▶ **WORK REQUIRED**:
In one to three sentences, explain why Hale's relationship to the history mentioned in the text passage on Allen Ginsberg and Peter Hale "isn't distant."
---- TEXT PASSAGE
Hale’s relationship to that history isn’t distant. Drawn as a teenager into the experimental literary and Buddhist scene around Naropa University—where Ginsberg helped found the Jack Kerouac School of Disembodied Poetics—he first encountered the poet in the ‘80s as a living presence rather than a fixed icon. 

“He said he was gay,” Hale recalls. “That was the first time I’d heard anybody publicly say that they were gay.”

“It was smoky rooms, parties, drinking, and meditation,” he adds. “The boundaries were blurred, but it was magnetic.”

Allen Ginsberg and Peter Hale, New York City, September 5, 1992. Photo by Allen Ginsberg, courtesy Stanford University Libraries / Allen Ginsberg Estate

What began as proximity eventually became responsibility in 1992, when Hale began archiving tapes and photographs, helping shape posthumous projects, and translating a countercultural moment into something that could continue to evolve.

The evolution now shapes the event itself. Hale and co-producer Jesse Goodman, inspired by late producer Hal Willner, known for his expansive tribute projects, approached Ginsberg not as a relic but as an open framework for reinterpretation.

“We were inspired by Willner’s approach of having different artists reinterpret a single figure,” Hale says. “When he died, it felt like a torch passing, like, ‘You guys take over.’”

The lineup stretches across disciplines and sensibilities: Tune-Yards’ Merrill GarbusVetiver’s Andy Cabic, Kim Stanley Robinson, Tongo Eisen-Martin, Dominique DiPrima, and Brontez Purnell.
--------
---- EXTRACTED DATA
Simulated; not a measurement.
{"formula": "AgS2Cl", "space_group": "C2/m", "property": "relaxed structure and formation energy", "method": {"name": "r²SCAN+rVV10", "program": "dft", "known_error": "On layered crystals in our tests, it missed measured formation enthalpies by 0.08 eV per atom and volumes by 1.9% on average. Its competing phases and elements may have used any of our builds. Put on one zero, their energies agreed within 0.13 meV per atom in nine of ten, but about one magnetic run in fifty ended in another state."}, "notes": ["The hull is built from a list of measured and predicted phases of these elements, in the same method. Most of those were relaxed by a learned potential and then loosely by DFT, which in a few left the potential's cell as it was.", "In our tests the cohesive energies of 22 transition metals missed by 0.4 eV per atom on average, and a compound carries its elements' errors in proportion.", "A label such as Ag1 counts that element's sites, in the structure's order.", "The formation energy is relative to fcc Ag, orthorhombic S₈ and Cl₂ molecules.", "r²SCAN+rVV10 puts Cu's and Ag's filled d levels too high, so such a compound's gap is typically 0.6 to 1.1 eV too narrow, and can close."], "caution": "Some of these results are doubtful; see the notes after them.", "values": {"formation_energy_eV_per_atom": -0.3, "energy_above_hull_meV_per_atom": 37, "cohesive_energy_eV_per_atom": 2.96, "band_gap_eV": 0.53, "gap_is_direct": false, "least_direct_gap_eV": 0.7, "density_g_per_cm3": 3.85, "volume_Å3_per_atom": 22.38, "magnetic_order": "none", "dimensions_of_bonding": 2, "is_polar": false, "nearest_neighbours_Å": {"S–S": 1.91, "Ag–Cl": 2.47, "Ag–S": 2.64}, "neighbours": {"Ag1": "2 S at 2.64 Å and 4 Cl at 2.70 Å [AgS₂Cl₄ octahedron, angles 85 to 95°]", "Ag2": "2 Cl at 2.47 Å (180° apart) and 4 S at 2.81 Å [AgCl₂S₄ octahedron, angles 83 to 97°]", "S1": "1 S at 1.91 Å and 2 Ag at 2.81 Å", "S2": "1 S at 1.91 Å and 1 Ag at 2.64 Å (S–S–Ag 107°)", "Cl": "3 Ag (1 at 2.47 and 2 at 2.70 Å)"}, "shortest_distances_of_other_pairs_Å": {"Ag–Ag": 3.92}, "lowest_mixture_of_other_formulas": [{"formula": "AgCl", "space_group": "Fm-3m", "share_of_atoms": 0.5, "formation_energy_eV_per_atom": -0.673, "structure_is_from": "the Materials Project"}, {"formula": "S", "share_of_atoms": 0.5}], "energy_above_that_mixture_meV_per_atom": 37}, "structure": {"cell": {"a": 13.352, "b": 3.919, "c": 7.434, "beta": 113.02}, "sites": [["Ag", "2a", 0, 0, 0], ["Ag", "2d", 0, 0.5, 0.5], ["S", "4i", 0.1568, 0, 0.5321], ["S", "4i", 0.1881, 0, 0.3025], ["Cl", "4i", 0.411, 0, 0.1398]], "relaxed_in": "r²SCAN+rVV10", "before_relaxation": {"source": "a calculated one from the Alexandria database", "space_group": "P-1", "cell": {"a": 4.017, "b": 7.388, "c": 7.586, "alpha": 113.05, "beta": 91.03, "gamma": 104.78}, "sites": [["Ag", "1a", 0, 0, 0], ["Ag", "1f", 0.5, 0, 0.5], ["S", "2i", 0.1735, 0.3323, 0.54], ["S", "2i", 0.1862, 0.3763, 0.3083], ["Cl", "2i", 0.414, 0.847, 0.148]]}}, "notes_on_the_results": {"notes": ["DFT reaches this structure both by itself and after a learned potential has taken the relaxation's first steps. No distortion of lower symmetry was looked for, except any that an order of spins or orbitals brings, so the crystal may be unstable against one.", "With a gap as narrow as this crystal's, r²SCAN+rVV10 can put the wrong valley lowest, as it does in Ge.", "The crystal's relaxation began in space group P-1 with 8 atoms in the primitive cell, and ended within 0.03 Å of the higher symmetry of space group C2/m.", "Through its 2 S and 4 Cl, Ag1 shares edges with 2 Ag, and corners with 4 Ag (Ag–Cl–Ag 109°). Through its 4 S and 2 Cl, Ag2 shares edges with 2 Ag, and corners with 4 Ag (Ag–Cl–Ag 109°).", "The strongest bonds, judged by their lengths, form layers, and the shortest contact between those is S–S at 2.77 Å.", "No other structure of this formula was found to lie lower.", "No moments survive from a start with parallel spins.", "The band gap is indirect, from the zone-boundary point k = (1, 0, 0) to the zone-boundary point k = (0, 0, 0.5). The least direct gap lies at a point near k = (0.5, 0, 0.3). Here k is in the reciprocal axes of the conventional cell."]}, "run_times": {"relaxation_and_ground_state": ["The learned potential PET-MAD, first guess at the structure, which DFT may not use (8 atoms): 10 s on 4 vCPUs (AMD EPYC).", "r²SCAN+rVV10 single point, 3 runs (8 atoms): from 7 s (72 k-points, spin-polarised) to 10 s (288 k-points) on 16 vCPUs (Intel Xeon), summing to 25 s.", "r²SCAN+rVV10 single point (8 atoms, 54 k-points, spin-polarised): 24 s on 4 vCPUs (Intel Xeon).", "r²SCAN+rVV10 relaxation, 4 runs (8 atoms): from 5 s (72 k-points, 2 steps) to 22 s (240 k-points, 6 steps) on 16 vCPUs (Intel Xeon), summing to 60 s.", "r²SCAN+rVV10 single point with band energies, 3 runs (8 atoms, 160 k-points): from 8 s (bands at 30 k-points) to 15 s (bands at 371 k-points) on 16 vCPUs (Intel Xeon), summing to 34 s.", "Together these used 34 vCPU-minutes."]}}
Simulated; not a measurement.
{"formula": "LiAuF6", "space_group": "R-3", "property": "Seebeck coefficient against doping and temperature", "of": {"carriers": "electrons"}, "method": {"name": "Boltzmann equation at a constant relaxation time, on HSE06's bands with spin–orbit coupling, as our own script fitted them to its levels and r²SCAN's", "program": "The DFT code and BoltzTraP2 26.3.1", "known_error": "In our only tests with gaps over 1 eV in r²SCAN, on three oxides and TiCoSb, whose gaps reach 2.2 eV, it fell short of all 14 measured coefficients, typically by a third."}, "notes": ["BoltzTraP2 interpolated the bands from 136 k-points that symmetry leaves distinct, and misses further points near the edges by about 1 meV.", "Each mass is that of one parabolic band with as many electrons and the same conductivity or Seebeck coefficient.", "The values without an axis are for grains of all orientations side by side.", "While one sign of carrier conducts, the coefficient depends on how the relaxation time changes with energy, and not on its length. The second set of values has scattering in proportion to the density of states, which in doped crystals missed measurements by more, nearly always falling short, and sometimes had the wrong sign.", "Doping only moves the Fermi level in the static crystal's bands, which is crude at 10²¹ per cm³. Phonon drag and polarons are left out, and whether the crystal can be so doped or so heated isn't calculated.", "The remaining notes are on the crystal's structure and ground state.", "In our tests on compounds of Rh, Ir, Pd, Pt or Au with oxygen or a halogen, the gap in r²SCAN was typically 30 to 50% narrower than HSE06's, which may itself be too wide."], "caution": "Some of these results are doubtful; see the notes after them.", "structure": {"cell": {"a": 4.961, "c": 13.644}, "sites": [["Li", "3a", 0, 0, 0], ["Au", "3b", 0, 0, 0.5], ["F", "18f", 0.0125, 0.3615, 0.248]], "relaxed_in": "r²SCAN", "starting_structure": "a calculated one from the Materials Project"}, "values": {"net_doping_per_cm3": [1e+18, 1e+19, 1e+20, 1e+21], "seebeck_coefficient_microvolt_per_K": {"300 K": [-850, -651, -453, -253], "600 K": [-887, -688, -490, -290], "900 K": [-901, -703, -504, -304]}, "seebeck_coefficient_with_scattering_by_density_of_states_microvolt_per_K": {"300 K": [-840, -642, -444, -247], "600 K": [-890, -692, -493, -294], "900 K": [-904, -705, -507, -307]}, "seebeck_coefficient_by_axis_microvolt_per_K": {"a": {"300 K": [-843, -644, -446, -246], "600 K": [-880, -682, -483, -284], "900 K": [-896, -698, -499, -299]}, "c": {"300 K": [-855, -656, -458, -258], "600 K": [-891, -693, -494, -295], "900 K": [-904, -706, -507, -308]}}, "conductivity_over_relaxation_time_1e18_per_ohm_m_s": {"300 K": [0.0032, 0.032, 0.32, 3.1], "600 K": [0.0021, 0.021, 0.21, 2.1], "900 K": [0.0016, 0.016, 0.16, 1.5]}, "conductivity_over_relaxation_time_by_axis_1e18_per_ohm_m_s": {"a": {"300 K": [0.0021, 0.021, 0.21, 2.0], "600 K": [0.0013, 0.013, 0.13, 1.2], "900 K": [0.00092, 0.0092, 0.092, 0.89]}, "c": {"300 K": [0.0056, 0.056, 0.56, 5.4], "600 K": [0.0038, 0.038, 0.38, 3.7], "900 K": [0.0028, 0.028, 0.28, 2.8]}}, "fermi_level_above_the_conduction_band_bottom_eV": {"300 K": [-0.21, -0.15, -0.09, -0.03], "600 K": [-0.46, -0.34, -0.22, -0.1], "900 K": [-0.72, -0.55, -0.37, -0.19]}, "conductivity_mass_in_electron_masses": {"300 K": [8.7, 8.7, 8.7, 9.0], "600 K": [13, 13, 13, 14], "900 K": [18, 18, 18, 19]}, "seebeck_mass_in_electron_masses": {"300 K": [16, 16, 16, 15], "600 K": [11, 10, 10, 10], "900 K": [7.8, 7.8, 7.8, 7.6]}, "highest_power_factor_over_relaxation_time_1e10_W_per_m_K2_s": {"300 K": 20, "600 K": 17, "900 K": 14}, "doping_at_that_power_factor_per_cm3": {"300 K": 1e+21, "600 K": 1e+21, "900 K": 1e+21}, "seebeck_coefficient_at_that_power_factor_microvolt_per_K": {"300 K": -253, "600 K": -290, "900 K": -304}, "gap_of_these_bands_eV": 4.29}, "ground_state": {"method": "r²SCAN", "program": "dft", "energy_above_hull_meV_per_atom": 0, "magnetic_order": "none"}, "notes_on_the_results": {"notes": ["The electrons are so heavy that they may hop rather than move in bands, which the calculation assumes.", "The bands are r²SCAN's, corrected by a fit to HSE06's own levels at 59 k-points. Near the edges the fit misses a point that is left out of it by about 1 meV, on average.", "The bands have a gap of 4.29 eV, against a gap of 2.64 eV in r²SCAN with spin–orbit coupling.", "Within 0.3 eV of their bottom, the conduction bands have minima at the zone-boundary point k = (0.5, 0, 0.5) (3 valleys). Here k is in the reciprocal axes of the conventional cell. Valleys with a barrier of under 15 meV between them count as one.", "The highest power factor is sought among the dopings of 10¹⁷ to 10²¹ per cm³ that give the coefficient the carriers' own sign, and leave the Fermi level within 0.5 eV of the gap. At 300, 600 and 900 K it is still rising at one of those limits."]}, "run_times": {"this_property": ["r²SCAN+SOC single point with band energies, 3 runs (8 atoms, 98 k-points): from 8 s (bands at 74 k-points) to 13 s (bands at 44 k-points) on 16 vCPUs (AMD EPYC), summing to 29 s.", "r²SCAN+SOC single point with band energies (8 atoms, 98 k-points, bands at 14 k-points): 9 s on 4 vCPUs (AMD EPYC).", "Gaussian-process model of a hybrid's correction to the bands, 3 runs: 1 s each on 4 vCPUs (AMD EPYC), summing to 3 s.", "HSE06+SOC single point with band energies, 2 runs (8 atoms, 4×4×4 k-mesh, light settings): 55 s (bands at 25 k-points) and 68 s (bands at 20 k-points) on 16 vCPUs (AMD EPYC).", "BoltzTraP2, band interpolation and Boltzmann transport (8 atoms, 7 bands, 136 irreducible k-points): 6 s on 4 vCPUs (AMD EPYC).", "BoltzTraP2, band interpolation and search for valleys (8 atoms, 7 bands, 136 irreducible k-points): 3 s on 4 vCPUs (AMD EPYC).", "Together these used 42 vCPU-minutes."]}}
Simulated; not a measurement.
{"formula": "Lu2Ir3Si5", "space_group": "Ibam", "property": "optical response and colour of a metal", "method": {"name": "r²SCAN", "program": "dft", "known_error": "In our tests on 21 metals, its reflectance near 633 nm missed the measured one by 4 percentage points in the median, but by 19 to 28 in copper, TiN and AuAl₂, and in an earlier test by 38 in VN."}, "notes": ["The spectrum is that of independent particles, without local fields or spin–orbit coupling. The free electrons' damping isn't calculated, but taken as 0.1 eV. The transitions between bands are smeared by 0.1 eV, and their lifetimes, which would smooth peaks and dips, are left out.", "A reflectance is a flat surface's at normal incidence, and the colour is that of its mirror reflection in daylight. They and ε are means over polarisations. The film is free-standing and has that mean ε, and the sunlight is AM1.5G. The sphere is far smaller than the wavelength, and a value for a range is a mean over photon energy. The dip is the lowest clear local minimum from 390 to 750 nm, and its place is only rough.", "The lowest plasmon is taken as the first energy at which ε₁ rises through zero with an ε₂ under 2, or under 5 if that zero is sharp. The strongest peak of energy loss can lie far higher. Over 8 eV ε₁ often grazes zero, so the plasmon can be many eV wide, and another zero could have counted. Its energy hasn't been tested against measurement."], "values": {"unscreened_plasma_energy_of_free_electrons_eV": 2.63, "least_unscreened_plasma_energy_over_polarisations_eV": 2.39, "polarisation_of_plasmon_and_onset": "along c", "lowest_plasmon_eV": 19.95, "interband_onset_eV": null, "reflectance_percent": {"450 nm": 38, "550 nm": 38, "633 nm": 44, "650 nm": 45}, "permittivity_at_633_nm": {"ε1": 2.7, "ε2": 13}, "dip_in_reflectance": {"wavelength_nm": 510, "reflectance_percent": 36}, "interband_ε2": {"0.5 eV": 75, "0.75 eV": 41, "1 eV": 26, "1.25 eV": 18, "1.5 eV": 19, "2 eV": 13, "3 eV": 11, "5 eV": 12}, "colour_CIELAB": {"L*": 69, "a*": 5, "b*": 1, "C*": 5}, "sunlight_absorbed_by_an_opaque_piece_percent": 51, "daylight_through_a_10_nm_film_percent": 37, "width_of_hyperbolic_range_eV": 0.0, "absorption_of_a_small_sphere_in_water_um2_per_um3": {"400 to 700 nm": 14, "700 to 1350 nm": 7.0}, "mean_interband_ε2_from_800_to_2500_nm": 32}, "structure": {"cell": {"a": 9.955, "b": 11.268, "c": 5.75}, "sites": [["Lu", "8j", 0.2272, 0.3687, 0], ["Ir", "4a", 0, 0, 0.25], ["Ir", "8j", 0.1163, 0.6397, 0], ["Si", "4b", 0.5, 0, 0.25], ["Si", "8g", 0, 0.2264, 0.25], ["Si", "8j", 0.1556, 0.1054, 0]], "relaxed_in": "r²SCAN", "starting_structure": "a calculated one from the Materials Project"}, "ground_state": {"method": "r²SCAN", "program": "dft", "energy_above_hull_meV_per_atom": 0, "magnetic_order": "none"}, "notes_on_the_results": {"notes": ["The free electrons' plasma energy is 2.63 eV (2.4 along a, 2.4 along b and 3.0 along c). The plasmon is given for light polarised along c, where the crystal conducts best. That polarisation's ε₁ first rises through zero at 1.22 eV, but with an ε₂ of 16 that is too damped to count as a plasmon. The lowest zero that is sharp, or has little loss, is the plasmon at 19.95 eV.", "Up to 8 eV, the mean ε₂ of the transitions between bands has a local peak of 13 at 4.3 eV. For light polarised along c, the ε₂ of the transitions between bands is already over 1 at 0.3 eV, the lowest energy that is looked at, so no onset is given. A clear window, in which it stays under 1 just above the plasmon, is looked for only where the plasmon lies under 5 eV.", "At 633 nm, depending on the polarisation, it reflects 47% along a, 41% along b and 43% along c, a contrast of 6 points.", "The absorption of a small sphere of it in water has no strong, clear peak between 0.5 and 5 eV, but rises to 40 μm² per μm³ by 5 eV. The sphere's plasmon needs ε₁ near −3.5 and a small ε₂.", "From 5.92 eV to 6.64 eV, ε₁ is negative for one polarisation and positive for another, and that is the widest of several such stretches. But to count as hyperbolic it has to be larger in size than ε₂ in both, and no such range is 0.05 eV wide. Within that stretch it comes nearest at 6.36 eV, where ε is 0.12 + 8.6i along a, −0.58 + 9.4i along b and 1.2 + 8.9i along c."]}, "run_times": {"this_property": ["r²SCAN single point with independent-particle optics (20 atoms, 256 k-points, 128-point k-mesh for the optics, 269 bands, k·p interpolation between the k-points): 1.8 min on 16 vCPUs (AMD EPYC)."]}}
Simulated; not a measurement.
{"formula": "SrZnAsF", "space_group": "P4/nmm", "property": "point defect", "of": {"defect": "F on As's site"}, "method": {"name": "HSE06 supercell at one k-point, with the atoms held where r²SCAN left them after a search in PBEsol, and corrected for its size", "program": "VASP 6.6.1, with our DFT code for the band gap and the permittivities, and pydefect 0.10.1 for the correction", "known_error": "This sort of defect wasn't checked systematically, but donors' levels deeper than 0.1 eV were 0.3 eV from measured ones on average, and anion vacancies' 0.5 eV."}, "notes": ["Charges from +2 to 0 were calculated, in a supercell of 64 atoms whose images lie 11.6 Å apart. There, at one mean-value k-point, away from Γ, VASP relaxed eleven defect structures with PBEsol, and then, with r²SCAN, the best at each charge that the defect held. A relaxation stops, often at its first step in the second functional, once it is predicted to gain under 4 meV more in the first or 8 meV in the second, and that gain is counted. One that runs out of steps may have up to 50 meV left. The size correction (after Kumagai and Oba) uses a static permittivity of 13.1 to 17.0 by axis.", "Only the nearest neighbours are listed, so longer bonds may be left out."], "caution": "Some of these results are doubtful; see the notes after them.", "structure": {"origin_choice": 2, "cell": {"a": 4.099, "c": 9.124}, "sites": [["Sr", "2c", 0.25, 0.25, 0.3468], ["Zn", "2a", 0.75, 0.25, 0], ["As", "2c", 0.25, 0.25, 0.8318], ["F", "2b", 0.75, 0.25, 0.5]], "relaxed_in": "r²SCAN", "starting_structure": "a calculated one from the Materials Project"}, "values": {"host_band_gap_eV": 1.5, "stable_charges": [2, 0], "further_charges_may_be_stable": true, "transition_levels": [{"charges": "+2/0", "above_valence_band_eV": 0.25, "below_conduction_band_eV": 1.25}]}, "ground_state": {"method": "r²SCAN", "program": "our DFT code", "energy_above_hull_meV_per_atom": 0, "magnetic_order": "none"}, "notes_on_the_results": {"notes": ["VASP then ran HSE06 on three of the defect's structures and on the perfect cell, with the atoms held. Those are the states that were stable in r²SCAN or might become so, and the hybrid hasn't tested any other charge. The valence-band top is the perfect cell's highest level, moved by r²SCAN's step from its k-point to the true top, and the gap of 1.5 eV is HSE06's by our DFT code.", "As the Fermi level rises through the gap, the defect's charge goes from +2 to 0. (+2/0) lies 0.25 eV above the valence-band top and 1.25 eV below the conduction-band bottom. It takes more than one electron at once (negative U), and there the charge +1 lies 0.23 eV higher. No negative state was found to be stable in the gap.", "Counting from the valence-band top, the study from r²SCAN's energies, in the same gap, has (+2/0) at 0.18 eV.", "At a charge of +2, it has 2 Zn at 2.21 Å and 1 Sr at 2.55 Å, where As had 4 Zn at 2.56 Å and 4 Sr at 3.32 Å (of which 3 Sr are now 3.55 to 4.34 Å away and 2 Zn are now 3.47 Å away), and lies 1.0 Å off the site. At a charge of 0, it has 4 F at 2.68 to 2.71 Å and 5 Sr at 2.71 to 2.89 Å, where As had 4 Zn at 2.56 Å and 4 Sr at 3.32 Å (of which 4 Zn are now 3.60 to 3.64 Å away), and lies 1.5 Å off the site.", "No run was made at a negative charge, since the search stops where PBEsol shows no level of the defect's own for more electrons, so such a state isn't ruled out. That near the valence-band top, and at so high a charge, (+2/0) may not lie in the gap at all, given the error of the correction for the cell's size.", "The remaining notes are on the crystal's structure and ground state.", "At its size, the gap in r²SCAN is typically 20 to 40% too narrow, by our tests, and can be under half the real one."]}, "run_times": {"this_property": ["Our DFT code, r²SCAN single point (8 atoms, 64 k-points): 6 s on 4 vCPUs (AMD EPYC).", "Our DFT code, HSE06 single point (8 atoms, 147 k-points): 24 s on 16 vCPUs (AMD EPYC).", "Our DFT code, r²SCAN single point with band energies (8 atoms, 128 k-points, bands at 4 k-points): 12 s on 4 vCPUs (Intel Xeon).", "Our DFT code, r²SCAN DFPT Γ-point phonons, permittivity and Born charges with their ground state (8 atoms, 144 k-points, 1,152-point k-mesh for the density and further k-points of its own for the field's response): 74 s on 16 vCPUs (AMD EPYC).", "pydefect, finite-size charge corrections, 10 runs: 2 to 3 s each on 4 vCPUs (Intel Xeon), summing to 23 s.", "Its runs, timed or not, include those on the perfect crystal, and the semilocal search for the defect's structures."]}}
--------
▶ **RESULT OF THIS TASK**:
Hale was drawn as a teenager into the experimental literary and Buddhist scene around Naropa University, where Ginsberg helped found the Jack Kerouac School of Disembodied Poetics. He first encountered the poet there in the '80s as a living presence rather than a fixed icon.